* [Activity]
From the entries below, output the line with "With rev-vdW-DF2, we" and each following line up to and including the line with "Simulation summary", exactly as written.

☆ ☆ ☆ ☆

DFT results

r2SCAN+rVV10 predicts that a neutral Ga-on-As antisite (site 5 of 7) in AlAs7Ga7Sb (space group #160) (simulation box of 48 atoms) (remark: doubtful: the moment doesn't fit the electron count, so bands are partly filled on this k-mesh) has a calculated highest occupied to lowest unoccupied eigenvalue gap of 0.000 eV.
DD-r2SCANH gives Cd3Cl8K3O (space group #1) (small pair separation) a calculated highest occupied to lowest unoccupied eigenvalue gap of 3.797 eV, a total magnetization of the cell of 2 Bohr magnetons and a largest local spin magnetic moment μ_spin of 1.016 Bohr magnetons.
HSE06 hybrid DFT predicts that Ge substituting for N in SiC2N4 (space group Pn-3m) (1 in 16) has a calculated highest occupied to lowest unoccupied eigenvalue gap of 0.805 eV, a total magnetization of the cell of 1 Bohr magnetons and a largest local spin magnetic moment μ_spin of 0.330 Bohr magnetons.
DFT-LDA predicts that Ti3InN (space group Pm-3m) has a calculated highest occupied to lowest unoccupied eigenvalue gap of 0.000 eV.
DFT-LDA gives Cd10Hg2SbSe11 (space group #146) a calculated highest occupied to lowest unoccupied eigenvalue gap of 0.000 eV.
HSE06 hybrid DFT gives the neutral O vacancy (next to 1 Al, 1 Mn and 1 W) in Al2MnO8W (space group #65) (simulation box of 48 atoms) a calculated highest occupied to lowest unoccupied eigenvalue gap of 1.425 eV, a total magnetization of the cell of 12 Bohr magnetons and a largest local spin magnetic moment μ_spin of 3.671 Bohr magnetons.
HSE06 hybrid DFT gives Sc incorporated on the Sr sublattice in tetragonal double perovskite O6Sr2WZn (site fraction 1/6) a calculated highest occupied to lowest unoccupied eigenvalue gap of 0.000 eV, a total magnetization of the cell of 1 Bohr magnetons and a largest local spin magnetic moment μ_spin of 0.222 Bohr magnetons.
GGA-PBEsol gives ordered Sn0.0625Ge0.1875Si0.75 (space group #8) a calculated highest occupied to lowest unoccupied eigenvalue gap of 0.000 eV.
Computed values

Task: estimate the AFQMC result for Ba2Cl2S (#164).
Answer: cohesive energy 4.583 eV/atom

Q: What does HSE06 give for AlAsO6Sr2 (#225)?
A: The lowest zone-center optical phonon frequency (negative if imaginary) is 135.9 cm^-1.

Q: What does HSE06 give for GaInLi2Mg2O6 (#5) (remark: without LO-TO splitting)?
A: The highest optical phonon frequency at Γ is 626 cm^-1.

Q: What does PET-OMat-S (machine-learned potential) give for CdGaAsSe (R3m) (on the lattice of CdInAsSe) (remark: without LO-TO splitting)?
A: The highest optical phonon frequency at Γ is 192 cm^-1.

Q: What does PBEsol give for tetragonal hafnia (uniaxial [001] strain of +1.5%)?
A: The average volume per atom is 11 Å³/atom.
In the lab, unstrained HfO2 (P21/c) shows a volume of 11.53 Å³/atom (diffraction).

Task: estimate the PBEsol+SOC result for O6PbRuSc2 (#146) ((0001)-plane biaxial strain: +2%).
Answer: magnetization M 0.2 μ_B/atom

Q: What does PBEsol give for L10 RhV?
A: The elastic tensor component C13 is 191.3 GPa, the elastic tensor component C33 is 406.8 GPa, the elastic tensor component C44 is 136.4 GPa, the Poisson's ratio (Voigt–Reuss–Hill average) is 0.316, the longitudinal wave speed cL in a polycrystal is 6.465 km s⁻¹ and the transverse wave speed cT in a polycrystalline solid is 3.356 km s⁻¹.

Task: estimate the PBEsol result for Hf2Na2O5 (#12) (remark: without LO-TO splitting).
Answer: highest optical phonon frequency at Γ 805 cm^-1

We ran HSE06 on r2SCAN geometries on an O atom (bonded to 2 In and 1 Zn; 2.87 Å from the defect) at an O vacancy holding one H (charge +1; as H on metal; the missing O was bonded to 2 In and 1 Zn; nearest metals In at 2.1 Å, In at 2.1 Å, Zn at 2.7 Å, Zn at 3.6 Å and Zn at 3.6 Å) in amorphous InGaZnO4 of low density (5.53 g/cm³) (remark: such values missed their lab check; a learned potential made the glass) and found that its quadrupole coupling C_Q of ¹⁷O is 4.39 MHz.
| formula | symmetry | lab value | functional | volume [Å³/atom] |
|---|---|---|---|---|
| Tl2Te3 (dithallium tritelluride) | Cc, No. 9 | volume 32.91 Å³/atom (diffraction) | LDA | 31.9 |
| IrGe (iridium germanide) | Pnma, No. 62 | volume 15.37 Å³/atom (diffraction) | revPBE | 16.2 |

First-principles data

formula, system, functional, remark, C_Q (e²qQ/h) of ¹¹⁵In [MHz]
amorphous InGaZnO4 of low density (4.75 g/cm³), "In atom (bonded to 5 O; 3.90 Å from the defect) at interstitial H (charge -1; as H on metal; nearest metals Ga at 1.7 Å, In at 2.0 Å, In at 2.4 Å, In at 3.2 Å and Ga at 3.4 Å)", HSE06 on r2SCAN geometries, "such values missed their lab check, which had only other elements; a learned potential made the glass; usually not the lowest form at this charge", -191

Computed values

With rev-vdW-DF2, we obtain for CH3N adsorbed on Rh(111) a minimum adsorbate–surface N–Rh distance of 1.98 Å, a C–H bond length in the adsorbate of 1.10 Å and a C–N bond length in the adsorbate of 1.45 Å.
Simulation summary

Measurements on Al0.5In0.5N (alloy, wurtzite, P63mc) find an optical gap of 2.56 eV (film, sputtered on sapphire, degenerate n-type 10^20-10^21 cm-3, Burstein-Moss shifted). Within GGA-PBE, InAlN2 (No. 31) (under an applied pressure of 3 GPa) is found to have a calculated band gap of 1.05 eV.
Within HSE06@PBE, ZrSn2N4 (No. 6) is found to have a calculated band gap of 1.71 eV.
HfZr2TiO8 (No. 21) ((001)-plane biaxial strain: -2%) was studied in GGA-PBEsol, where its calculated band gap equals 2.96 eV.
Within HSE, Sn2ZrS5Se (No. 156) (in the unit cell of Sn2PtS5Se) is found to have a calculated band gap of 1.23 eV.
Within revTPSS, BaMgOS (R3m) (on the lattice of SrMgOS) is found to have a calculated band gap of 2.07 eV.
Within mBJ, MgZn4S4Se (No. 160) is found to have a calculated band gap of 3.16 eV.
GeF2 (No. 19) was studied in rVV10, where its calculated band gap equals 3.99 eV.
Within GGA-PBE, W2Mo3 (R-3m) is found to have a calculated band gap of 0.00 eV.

☆ ☆ ☆ ☆

* [Answer to this problem]
With rev-vdW-DF2, we obtain for CH3N adsorbed on Rh(111) a minimum adsorbate–surface N–Rh distance of 1.98 Å, a C–H bond length in the adsorbate of 1.10 Å and a C–N bond length in the adsorbate of 1.45 Å.
Simulation summary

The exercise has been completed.